Shifted times in dremio vs parquet in spark

Hi,

I’m having a strange issue with times in dremio.
I have a parquet file produced by a spark job. I always use UTC-times. However when I look at the content of the file via dremio - dremio shifts the times with 2 hours.

See screenshot :
For example the first record - the start_period and end_period are properly set to 2020-08-30 00:00:00.000 and 9999-12-31 23:59:59.999 - but dremio shows 2020-08-29 22:00:00.000 and 9999-12-31 22:59:59.999

Any idea ?

Thanks !

@geertschneider, Dremio should be “timezone-less”, in that it should read the timestamps as written in the file, without any timezone adjustment.
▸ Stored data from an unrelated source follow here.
Compound; Symmetry; System; Functional; Remark; Result; experiment
B19 WIr; -; -; DFT (r2SCAN); -; "unit cell dimension a 4.457 Å; cell parameter along the b axis 2.766 Å; unit-cell parameter c 4.826 Å; density 20.99 g/cc; average nearest-neighbor distance 2.721 Å; shortest W–neighbor distance in the first coordination shell 2.721 Å"; a = 4.452, b = 2.76, c = 4.811 Å (on the paper's own axes)
tetragonal DyIrSi₃; No. 107; -; DFT (PBEsol); -; "unit cell dimension a 4.137 Å; unit-cell parameter c 9.798 Å; density 8.692 g/cc; average nearest-neighbor distance 2.474 Å; shortest Ir–neighbor distance in the first coordination shell 2.318 Å; longest center-to-vertex distance in the Ir coordination polyhedron 2.347 Å"; -
rock salt BaSe; -; -; DFT (PBEsol); -; "unit cell dimension a 6.567 Å; density 5.073 g/cc; average nearest-neighbor distance 3.284 Å"; a = 6.62 Å (rock-salt), density 5.02 g/cm³ (B1)
tetragonal Na₂HgSnSe₄; No. 82; -; DFT (PBEsol); -; "unit cell dimension a 6.732 Å; unit-cell parameter c 10.74 Å; density 4.649 g/cc; average nearest-neighbor distance 2.640 Å; mean bond length at the Se site for 4-fold coordination 2.740 Å"; -
Cd2HgS2Te; Imm2; -; hybrid DFT (HSE06); -; "unit cell dimension a 4.334 Å; cell parameter along the b axis 12.98 Å; unit-cell parameter c 6.091 Å; density 5.983 g/cc; average nearest-neighbor distance 2.599 Å; shortest Hg–neighbor distance in the first coordination shell 2.583 Å"; -
trigonal Si₃C; No. 156; under an applied pressure of 9 GPa; DFT (r2SCAN); doubtful: the cell's symmetry or starting geometry may have kept it from a lower structure; "unit cell dimension a 3.067 Å; unit-cell parameter c 19.13 Å; density 3.078 g/cc; average nearest-neighbor distance 1.987 Å; shortest C–neighbor distance in the first coordination shell 1.855 Å; longest center-to-vertex distance in the C coordination polyhedron 1.904 Å"; -
orthorhombic Sc₂Ga₃AlN₆; No. 65; -; hybrid DFT (HSE06); -; "unit cell dimension a 4.324 Å; cell parameter along the b axis 12.78 Å; unit-cell parameter c 4.311 Å; density 5.718 g/cc; average nearest-neighbor distance 2.087 Å"; -
monoclinic Ge₃STe₂; No. 8; -; DFT (r2SCAN); -; "unit cell dimension a 7.779 Å; cell parameter along the b axis 4.068 Å; unit-cell parameter c 9.874 Å; density 5.380 g/cc; average nearest-neighbor distance 2.634 Å; lattice parameter β (conventional cell) 93.66 deg"; -
TlScF6; R-3; +1.2% uniaxial strain along [0001]; DFT (r2SCAN); -; "unit cell dimension a 5.322 Å; unit-cell parameter c 14.89 Å; density 4.955 g/cc; average nearest-neighbor distance 2.038 Å; shortest F–neighbor distance in the first coordination shell 2.019 Å; longest center-to-vertex distance in the F coordination polyhedron 2.166 Å"; -
hexagonal IrB; No. 194; -; DFT (r2SCAN); -; "unit cell dimension a 3.483 Å; unit-cell parameter c 3.994 Å; density 16.07 g/cc; average nearest-neighbor distance 2.121 Å"; -
rhombohedral ordered Ge₀.₆₂₅Sn₀.₃₇₅; No. 160; -; DFT (r2SCAN); -; "unit cell dimension a 4.260 Å; unit-cell parameter c 41.77 Å; density 5.457 g/cc; average nearest-neighbor distance 2.569 Å"; -
trigonal WMo₂O₈; No. 164; (0001)-plane biaxial strain: +1.5%; r²SCAN+rVV10; -; "unit cell dimension a 5.721 Å; unit-cell parameter c 5.806 Å; density 5.082 g/cc; average nearest-neighbor distance 1.790 Å; shortest O–neighbor distance in the first coordination shell 1.708 Å; longest center-to-vertex distance in the O coordination polyhedron 1.933 Å"; -
InNbO4; Pnc2; +1.2% biaxial strain in the (001) plane; DFT (r2SCAN); -; "unit cell dimension a 5.262 Å; cell parameter along the b axis 4.889 Å; unit-cell parameter c 5.735 Å; density 6.116 g/cc; average nearest-neighbor distance 1.948 Å; shortest O–neighbor distance in the first coordination shell 1.879 Å"; -
orthorhombic Zr₂TaRu₆In₃; No. 65; -; DFT (r2SCAN); -; "unit cell dimension a 4.553 Å; cell parameter along the b axis 13.67 Å; unit-cell parameter c 6.390 Å; density 10.98 g/cc; average nearest-neighbor distance 2.744 Å"; -
tetragonal LaSc₂Ga₂; No. 139; -; DFT (r2SCAN); -; "unit cell dimension a 4.439 Å; unit-cell parameter c 12.29 Å; density 5.052 g/cc; average nearest-neighbor distance 2.830 Å"; -
Zn2STe; R3m; -; DFT (r2SCAN); -; "unit cell dimension a 4.074 Å; unit-cell parameter c 19.97 Å; density 5.039 g/cc; average nearest-neighbor distance 2.414 Å; shortest Zn–neighbor distance in the first coordination shell 2.321 Å; longest center-to-vertex distance in the Zn coordination polyhedron 2.638 Å"; -
trigonal ordered Sc₀.₅Al₀.₅N; No. 156; under an applied pressure of 5 GPa; DFT (r2SCAN); -; "unit cell dimension a 3.300 Å; unit-cell parameter c 5.111 Å; density 3.443 g/cc; average nearest-neighbor distance 1.923 Å; shortest Al–neighbor distance in the first coordination shell 1.860 Å; longest center-to-vertex distance in the Al coordination polyhedron 1.964 Å"; -
trigonal ordered Si₀.₅Ge₀.₅; No. 156; (0001)-plane biaxial strain: +4.5%; DFT (r2SCAN); -; "unit cell dimension a 4.090 Å; unit-cell parameter c 15.86 Å; density 3.639 g/cc; average nearest-neighbor distance 2.416 Å; shortest Si–neighbor distance in the first coordination shell 2.406 Å; longest center-to-vertex distance in the Si coordination polyhedron 2.482 Å"; -
Cu2ZnGeTe4; I-42m; -; DFT (r2SCAN); -; "unit cell dimension a 6.026 Å; unit-cell parameter c 11.99 Å; density 5.918 g/cc; average nearest-neighbor distance 2.580 Å"; a = 5.999 Å (reported as stannite, Cu/Zn disorder likely, X-ray diffraction), density 6.067 g/cm³ (stannite, 300 K, X-ray)
SrAg2GeS4; I222; -; DFT (PBEsol); -; "unit cell dimension a 6.723 Å; cell parameter along the b axis 6.786 Å; unit-cell parameter c 7.623 Å; density 4.815 g/cc; average nearest-neighbor distance 2.399 Å"; SrAg2GeS4 (tetragonal, I-42m): density 4.688 g/cm³ (calculated from X-ray cell)
monoclinic TlAsF₄; No. 5; -; DFT (r2SCAN); doubtful: two programs disagree under PBEsol; "unit cell dimension a 7.918 Å; cell parameter along the b axis 4.749 Å"; -
orthorhombic CrReFeAl; No. 47; -; DFT (PBEsol); -; "unit cell dimension a 2.945 Å; cell parameter along the b axis 3.990 Å; unit-cell parameter c 4.191 Å; density 10.82 g/cc; average nearest-neighbor distance 2.479 Å; mean bond length at the Cr site for 14-fold coordination 2.688 Å"; -
stannite-type CuMn2InSe4; I-42m; -0.75% biaxial strain in the (001) plane; hybrid DFT (HSE06); -; "unit cell dimension a 5.823 Å; unit-cell parameter c 11.89 Å; density 4.977 g/cc; average nearest-neighbor distance 2.499 Å; shortest Mn–neighbor distance in the first coordination shell 2.552 Å; longest center-to-vertex distance in the Mn coordination polyhedron 2.552 Å"; unstrained CuMn2InSe4 (I-42m): a = 5.811, c = 11.574 Å (powder X-ray diffraction)
rhombohedral ordered In₀.₂Ga₀.₈As; No. 160; -; DFT (r2SCAN); -; "unit cell dimension a 4.068 Å; unit-cell parameter c 49.98 Å; density 5.344 g/cc; average nearest-neighbor distance 2.466 Å"; -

What tool are you using to view the files and comparing Dremio with?

Hi Ben,

Well the screenshot wit the CLI is just plan spark-shell.
The only thing I do in spark is 2 instructions :

  1. read parquet
  2. show the data

Indeed I was expecting that dremio would not do any action on the parquet data timestamps and indde show the data as is.
If I remember correctly parquet stores timestamps as epoch values / and they are always in UTC.

Geert

Found it…
apparently there is an option when writing data through spark -

spark.sql.session.timeZone

which I did not set explicitly to UTC.

Thanks for the input !

Geert